Shell language and programming languages

Posix sh is kind of a mess, but more than any other language, it’s hard to do anything about it without losing the advantages and pragmatism of the system in the first place. I wonder if there’s a happy medium where a full language, with all the advantages of full languages, could be used as a shell without being inconvenient.

I seem to remember some such system being available for python, although it escapes me now, and there are projects like janet shell which aim to mix the two. But janet shell still keeps the shell syntax alongside janet’s syntax. I guess it’s just inconvenient having to type parentheses all the time.

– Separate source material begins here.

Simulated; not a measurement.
{"formula": "Ni3Pt2Al4", "space_group": "C2/m", "property": "relaxed structure and formation energy", "method": {"name": "r²SCAN", "program": "dft", "known_error": "On alloys and other crystals with few anions or none in our tests, it missed measured formation enthalpies by 0.05 eV per atom and volumes by 1.5% on average. Its competing phases and elements may have used any of our builds. Put on one zero, their energies agreed within 0.13 meV per atom in nine of ten, but about one magnetic run in fifty ended in another state."}, "notes": ["A learned potential took the relaxation's first steps, and DFT finished it. No distortion of lower symmetry was looked for, except any that an order of spins or orbitals brings, so the crystal may be unstable against one.", "The values with spin–orbit coupling rest on a further run, with no atom moved. All the others leave it out.", "The hull is built from a list of measured and predicted phases of these elements, in the same method. Most of those were relaxed by a learned potential and then loosely by DFT, which in a few left the potential's cell as it was.", "In our tests the cohesive energies of 22 transition metals missed by 0.4 eV per atom on average, and a compound carries its elements' errors in proportion.", "The states at the Fermi level are averaged over about 0.1 eV.", "A label such as Ni1 counts that element's sites, in the structure's order.", "The formation energy is relative to ferromagnetic fcc Ni, fcc Pt and fcc Al.", "Our list of phases has no other structure of this formula, so none was compared."], "structure": {"cell": {"a": 7.773, "b": 3.87, "c": 7.83, "beta": 100.87}, "sites": [["Ni", "2a", 0, 0, 0], ["Ni", "4i", 0.3429, 0, 0.4331], ["Pt", "4i", 0.3246, 0, 0.7837], ["Al", "4i", 0.0201, 0, 0.3419], ["Al", "4i", 0.3413, 0, 0.1125]], "relaxed_in": "r²SCAN", "before_relaxation": {"source": "a calculated one from the Alexandria database", "space_group": "C2/m", "cell": {"a": 7.779, "b": 3.924, "c": 7.909, "beta": 100.05}, "sites": [["Ni", "2a", 0, 0, 0], ["Ni", "4i", 0.3424, 0, 0.4317], ["Pt", "4i", 0.3253, 0, 0.784], ["Al", "4i", 0.0191, 0, 0.3415], ["Al", "4i", 0.3404, 0, 0.1119]]}}, "values": {"formation_energy_eV_per_atom": -0.748, "energy_above_hull_meV_per_atom": 69, "cohesive_energy_eV_per_atom": 5.16, "band_gap_eV": 0.0, "states_at_fermi_level_per_eV_per_atom": 0.3, "unenhanced_sommerfeld_coefficient_mJ_per_K2_per_mol_of_atoms": 0.71, "density_g_per_cm3": 9.68, "volume_Å3_per_atom": 12.85, "magnetic_order": "none", "formation_energy_with_spin_orbit_eV_per_atom": -0.739, "band_gap_with_spin_orbit_eV": 0.0, "states_at_fermi_level_with_spin_orbit_per_eV_per_atom": 0.3, "dimensions_of_bonding": 3, "is_polar": false, "nearest_neighbours_Å": {"Ni–Ni": 2.47, "Ni–Al": 2.48, "Pt–Al": 2.54}, "neighbours": {"Ni1": "8 Al (4 at 2.54, 2 at 2.63 and 2 at 2.65 Å) and 4 Pt at 2.76 Å [cuboctahedron]", "Ni2": "3 Ni (1 at 2.47 and 2 at 2.74 Å), 6 Al at 2.48 to 2.70 Å and 3 Pt (2 at 2.74 and 1 at 2.78 Å) [cuboctahedron]", "Pt": "7 Al at 2.54 to 2.67 Å and 5 Ni (2 at 2.74, 2 at 2.76 and 1 at 2.78 Å) [cuboctahedron]", "Al1": "6 Ni at 2.48 to 2.70 Å, 3 Al (1 at 2.55 and 2 at 2.82 Å) and 3 Pt (2 at 2.57 and 1 at 2.67 Å) [cuboctahedron]", "Al2": "4 Ni (1 at 2.51, 2 at 2.54 and 1 at 2.63 Å), 4 Pt (2 at 2.54, 1 at 2.55 and 1 at 2.57 Å) and 4 Al (2 at 2.81 and 2 at 2.82 Å) [cuboctahedron]"}, "shortest_distances_of_other_pairs_Å": {"Pt–Pt": 3.87}, "lowest_mixture_of_other_formulas": [{"formula": "Ni5Al3", "space_group": "Cmmm", "share_of_atoms": 0.444, "formation_energy_eV_per_atom": -0.559, "structure_is_from": "the Materials Project"}, {"formula": "PtAl", "space_group": "P2_13", "share_of_atoms": 0.444, "formation_energy_eV_per_atom": -1.11, "structure_is_from": "the Materials Project"}, {"formula": "NiAl", "space_group": "Pm-3m", "share_of_atoms": 0.111, "formation_energy_eV_per_atom": -0.676, "structure_is_from": "the Materials Project"}], "energy_above_that_mixture_meV_per_atom": 69}, "notes_on_the_results": {"notes": ["No lower state came from starting with parallel spins."]}, "run_times": {"relaxation_and_ground_state": ["The learned potential PET-OMat, first guess at the structure, which DFT may not use (9 atoms): 10 s on 4 vCPUs (AMD EPYC).", "r²SCAN single point, 2 runs (9 atoms): 15 s (300 k-points, light settings) and 21 s (72 k-points, spin-polarised) on 4 vCPUs (Intel Xeon).", "r²SCAN single point, 3 runs (9 atoms): from 6 s (300 k-points, spin-polarised, light settings) to 13 s (784 k-points) on 16 vCPUs, summing to 29 s.", "r²SCAN relaxation, 2 runs (9 atoms): 11 s (300 k-points, 7 steps) and 18 s (784 k-points, 4 steps) on 16 vCPUs (Intel Xeon).", "r²SCAN single point with band energies (9 atoms, 384 k-points, bands at 546 k-points): 15 s on 16 vCPUs (Intel Xeon).", "r²SCAN single point with density of states (9 atoms, 192 k-points, 1,536-point k-mesh for the density of states): 17 s on 16 vCPUs (Intel Xeon).", "r²SCAN+SOC single point with density of states (9 atoms, 192 k-points, 1,536-point k-mesh for the density of states): 33 s on 16 vCPUs (Intel Xeon).", "Together these used 36 vCPU-minutes."]}}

One thing that i would like in shell is for > to work when taking input and output from the same file. That is, “cat file.txt > file.txt” shouldn’t result in an empty file because the file was initialized as empty before it started reading from it. Just a little gripe.

The shell pipe seems to me to be essentially a map and filter function, that applies a function to a bunch of list elements, or lines. This is clever and efficient. It’s a cool idea. It probably works best if there’s one data type (string) and one data structure (one-dimensional array, more or less). It could work well on the assumption that there’s a global instance of that data type that everything applies to, like forth does.

I’m not fully convinced by the push for structured data in command lines, because different types of data require different structures. Overall it’s much easier to let programs output data to an informal standard (eg. one line per record holding whatever) and let functions act in arbitrary ways on that unstructured data as necessary. Enforced structure breeds chaos. By starting with chaos, convention forms.